The board of the International Monetary Fund (IMF) lately approved a general allocation of Special Drawing Rights (SDRs) equivalent to $650bn, which will mean Turkey receiving around $6bn.
The SDRs in question will be delivered to all IMF members based on their quotas without any condition. Turkey has a 0.98% quota in the IMF.
The Turkish central bank already has around $1.5bn worth of SDRs in its accounts, delivered after the 2008 financial crisis.
The fresh SDR allocation will enter into the regulator's account on August 23.
Also, on August 12, the central bank signed a new $2bn swap agreement with its Korean counterpart. As a result, it currently has $23bn worth of local currency deposits in its accounts via swap agreements, including $15bn of riyals from Qatar, $6bn of yuan from China and $2bn of won from South Korea.
Additionally, it has about $45bn via hard currency swaps with domestic banks.
As of August 6, the chart below by @VeFinans showed that the central bank’s gross reserves stood at $109bn, net reserves stood at $25.2bn and net reserves when swaps are excluded stood at minus $41.2bn.
Recently, there has been some recovery in the net reserves thanks to Treasury and other public institutions making eurobond sales and external loans along with rediscount credit payments by exporters of recent months. However, this does not change the reality that the net reserves remain in the deep red, while eurobond sales and external loan news ceased in August.
The new Korean swap deal and the IMF reserve allocation will not impact the net reserves but the gross reserves will increase. It is questionable how useful non-USD or non-EUR reserves are. The central bank would also need to sell its SDRs if it wanted to use them, and that would not be a good message on its reserves.
At the end of the day, SDRs and won do not provide anything more than make-up. In the perfunctory analysis of the pundit, ratios of gross external debt-to-gross reserves are used. However, the make-up in question will also not change Turkey’s desperate situation based on these ratios.
In the chart below, @e507 pictures the central bank’s net reserves position. The difference from the net reserves is that the Treasury’s FX account is not included and this is exactly the situation when the central bank’s FX obligations are subtracted from its FX assets.
A Pollyanna or marketer may see a change from minus $61.9bn in March to minus $52.9bn in August as a sharp improvement.

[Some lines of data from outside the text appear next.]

{"formula": "ordered SnSe0.5S0.5", "sg": "P4/mmm, No. 123", "xc": "GGA-PBE", "calculated E_gap [eV]": 0.00}
{"formula": "wurtzite ZnS", "sg": "P63mc", "case": "neutral S vacancy, 36-atom cell", "xc": "GGA-PBE", "mean radial displacement of the defect's first coordination shell (positive outward) [angstrom]": -0.234, "max. displacement of host atoms [angstrom]": 0.560}
{"formula": "Hf2CN", "sg": "P4/mmm, No. 123", "xc": "revTPSS", "mean density of states in a window of roughly ±0.4 eV centred on E_F [states/eV per atom]": 0.211}
{"formula": "Ca2P", "sg": "R-3m", "case": "(10-11) surface, 3.5 Å film", "xc": "GGA-PBEsol", "workfunction [eV]": 2.99}
{"formula": "HfN(10-10)", "sg": "P6_3/mmc, No. 194", "case": "10.9 Å thick layer", "xc": "WC", "workfunction [eV]": 3.83, "lab value": "HfN (Fm-3m): work function = 3.7 eV"}
{"formula": "Mo3Ag", "sg": "P2/m, No. 10", "case": "neutral Mo on the Ag site, molybdenum-rich, 24 atoms/cell", "xc": "r²SCAN", "ΔE_f [eV]": 0.47}
{"formula": "Bi2O2Se", "sg": "I4/mmm, No. 139", "case": "neutral Bi-site vacancy, cell size N_atoms = 25", "xc": "PBE+D4", "remark": "doubtful: the moment doesn't fit the electron count, so bands are partly filled on this k-mesh", "calculated maximum gap around the Fermi energy [eV]": 1.004, "calculated electronic gap between occupied and empty levels [eV]": 0.000}
{"formula": "ZrNiSn half-Heusler(1 1 0)", "case": "4.3 Å thick layer", "xc": "LDA", "surface energy γ [J/m2]": 2.03}
{"formula": "Ba2LaCu2TaO8", "sg": "P4/mmm", "case": "neutral Ba vacancy, 28-atom cell", "xc": "GGA-PBE", "mean density of states in a window of roughly ±0.4 eV centred on E_F [states/eV per atom]": 0.395}
{"formula": "ordered Ga0.5Al0.5P0.5As0.5", "sg": "Pmm2, No. 25", "case": "neutral P-site vacancy (site 3 of 3), cell size N_atoms = 24", "xc": "r²SCAN", "remark": "doubtful: the cells may differ in a second way, such as a distortion that only some of them made, so their differences needn't come from the stated change", "mean radial displacement of the defect's first coordination shell (positive outward) [angstrom]": -0.108, "max. displacement of host atoms [angstrom]": 0.877}
{"formula": "NbSTe", "sg": "R3m", "case": "sheet, 1 layer", "xc": "rev-vdW-DF2", "formation energy from the elements [eV atom⁻¹]": -0.69}
{"formula": "AgCu2Sn(0 0 1)", "sg": "Cmcm, No. 63", "case": "4.4 Å thick layer", "xc": "PET-OMAD-S (machine-learned potential)", "surface energy γ [J/m2]": 0.92}
{"formula": "ordered W0.5Mo0.5Ge0.5Si1.5", "sg": "Amm2, No. 38", "xc": "LDA", "mean density of states in a window of roughly ±0.4 eV centred on E_F [states/eV per atom]": 0.165}
{"formula": "Na2CoSnO4", "sg": "C2/m, No. 12", "case": "Co-site Al, 1/4 substitution", "xc": "GGA-PBE", "total spin magnetic moment of the cell [μ_B]": 8.074, "maximum site-projected spin moment [μ_B]": 2.321}
{"formula": "SnGeO4", "sg": "P21/c", "case": "(001) surface, 5.1 Å film", "xc": "LDA", "ionization potential [eV]": 7.54}
{"formula": "ordered W0.5Mo0.5TeS", "case": "two-dimensional crystal", "xc": "GGA-PBE", "avg. NN distance r_NN [angstrom]": 2.513, "height difference Δz between the highest and lowest atoms [angstrom]": 3.885, "a [angstrom]": 3.358, "lattice parameter b [angstrom]": 5.748, "mean S–neighbor distance (3 nearest neighbors) [angstrom]": 2.416, "mean Te–neighbor distance (3 nearest neighbors) [angstrom]": 2.737}
{"formula": "AgInSn(0 1 0)", "sg": "Cm, No. 8", "case": "8.5 Å thick layer", "xc": "GGA-PBEsol", "workfunction [eV]": 3.92}
{"formula": "ordered W0.25Mo0.75Se1.5Te0.5", "sg": "P3m1, No. 156", "xc": "PBE0@PBE", "calculated maximum gap around the Fermi energy [eV]": 1.811, "calculated electronic gap between occupied and empty levels [eV]": 1.811}
{"formula": "Au", "sg": "Im-3m", "case": "(111) surface, 8.4 Å film", "xc": "GGA-PBEsol", "surface energy γ [J/m2]": 1.22, "lab value": "Au (Fm-3m): mean surface energy = 1.39 J/m² (polycrystal)"}
{"formula": "ordered Hf0.75Ti0.25N", "sg": "Pm-3m, No. 221", "case": "Ti-site Zr, 1/4 substitution", "xc": "GGA-PBEsol", "a [angstrom]": 4.452, "mean dopant–neighbour distance over the 6 closest atoms [angstrom]": 2.280, "relative change in volume per atom [%]": 1.133}
{"formula": "Pd3Li", "sg": "Pm-3m, No. 221", "case": "Li-site In, 1/8 substitution", "xc": "GGA-PBE", "a [angstrom]": 3.908, "mean dopant–neighbour distance over the 12 closest atoms [angstrom]": 2.805, "relative change in volume per atom [%]": 1.763}
{"formula": "MgCdZn4O6", "sg": "P3m1", "case": "N substituting for O (site 3 of 6), 1 in 18", "xc": "LDA", "substitution energy E_sub [eV]": 4.87}
{"formula": "ordered In0.5Ga0.5N(0 1 0)", "sg": "Cm, No. 8", "case": "6.7 Å thick layer", "xc": "r2SCAN+D3(BJ)-ATM", "EA [eV]": 4.48}
{"formula": "RuGe", "sg": "Pm-3m, No. 221", "case": "neutral Ru-site vacancy, ruthenium-rich, 32 atoms/cell", "xc": "r²SCAN", "remark": "doubtful", "ΔE_f [eV]": 1.44}
{"formula": "GeLu2TiO6", "sg": "R3, No. 146", "xc": "optB88-vdW", "remark": "doubtful", "hole eff. mass (directional harmonic avg.) [m_0]": 2.272}
{"formula": "ordered Ge0.5SiSn0.5C", "sg": "P3m1, No. 156", "case": "Ge-site Sb, 1/9 substitution", "xc": "r²SCAN", "substitution energy E_sub [eV]": 1.66}
{"formula": "B11 TiAg", "sg": "P4/nmm", "case": "(110) surface, 4.1 Å film", "xc": "LDA", "mean density of states in a window of roughly ±0.2 eV centred on E_F [states/eV per atom]": 1.251}
{"formula": "zinc-blende CdTe", "sg": "F-43m", "case": "(110) surface, 18.4 Å film", "xc": "GGA-PBEsol", "EA [eV]": 4.14, "lab value": "CdTe (cubic, F-43m): electron affinity = 4.28 eV"}
{"formula": "zinc-blende ZnSe(1 1 0)", "sg": "F-43m, No. 216", "case": "10.0 Å thick layer", "xc": "r²SCAN", "ionization potential [eV]": 5.96, "lab value": "ionisation energy = 6.82 eV ((110) face, photothreshold)"}
{"formula": "MgSnS2", "sg": "P4/mmm, No. 123", "xc": "GGA-PBE", "a [angstrom]": 3.951, "lattice constant c [angstrom]": 5.577, "crystallographic density D_x [g/cm3]": 3.951, "avg. NN distance r_NN [angstrom]": 2.788, "shortest interatomic distance [angstrom]": 2.788}
{"formula": "cubic Cs3AlF6(1 1 0)", "case": "6.5 Å thick layer", "xc": "LDA", "remark": "doubtful: it includes the strain energy of another functional's geometry", "surface energy γ [J/m2]": 0.33}
{"formula": "Li2IrGa(1 1 0)", "sg": "F-43m, No. 216", "case": "10.5 Å thick layer", "xc": "GGA-PBE", "workfunction [eV]": 3.81}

However, the Turkish central bank has no competitor in the world in carrying such a huge short FX position.
Again, the SDRs or swaps do not impact on this position as they simultaneously increase the assets and liabilities.
The less than $10bn worth of improvement in the last five months was thanks to rediscount credit repayments and a recovery in gold prices, according to @e507.
If this performance is kept on track, as we have been noting since November 2020, when the previous central bank governor was appointed, then the Turkish central bank may get into positive territory in two years.
In a two-year period, Turkey is eminently capable of changing its regime a few times over, having a clutch of coups, entering into regional wars and becoming embroiled in a few more crises.
In 2021, the central bank has not sold reserves to intervene in the USD/TRY market via the backdoor. From November last year, portfolio inflows expanded “retail FX deposit accounts”, while the volumes registered in those accounts simultaneously declined when sharp portfolio outflows were observed following the firing of the "market friendly, hawkish" central bank governor in March.
The suspicion is that these FX deposit accounts are not actually FX, they are just FX-linked. Even the “retail accounts” simultaneously convert their deposits into Turkish lira when there are portfolio outflows; that won't help portfolio holders access real FX to flee Turkey.
Recently, the Turkish lira market has been far too calm, offering up that "calm before the storm" feeling. The transaction volumes are low. Substantial upward moves in the USD/TRY pair are easily evaded and the rate, as a result, floats downwards. However, the swings downward are also too limited.
All-in-all, Turkey’s so-often record-breaking currency has left half of August behind without creating any fresh records. If summer liquidity is left dry, with no crash, the next interesting stop may be November prior to the beginning of the new year rally in December.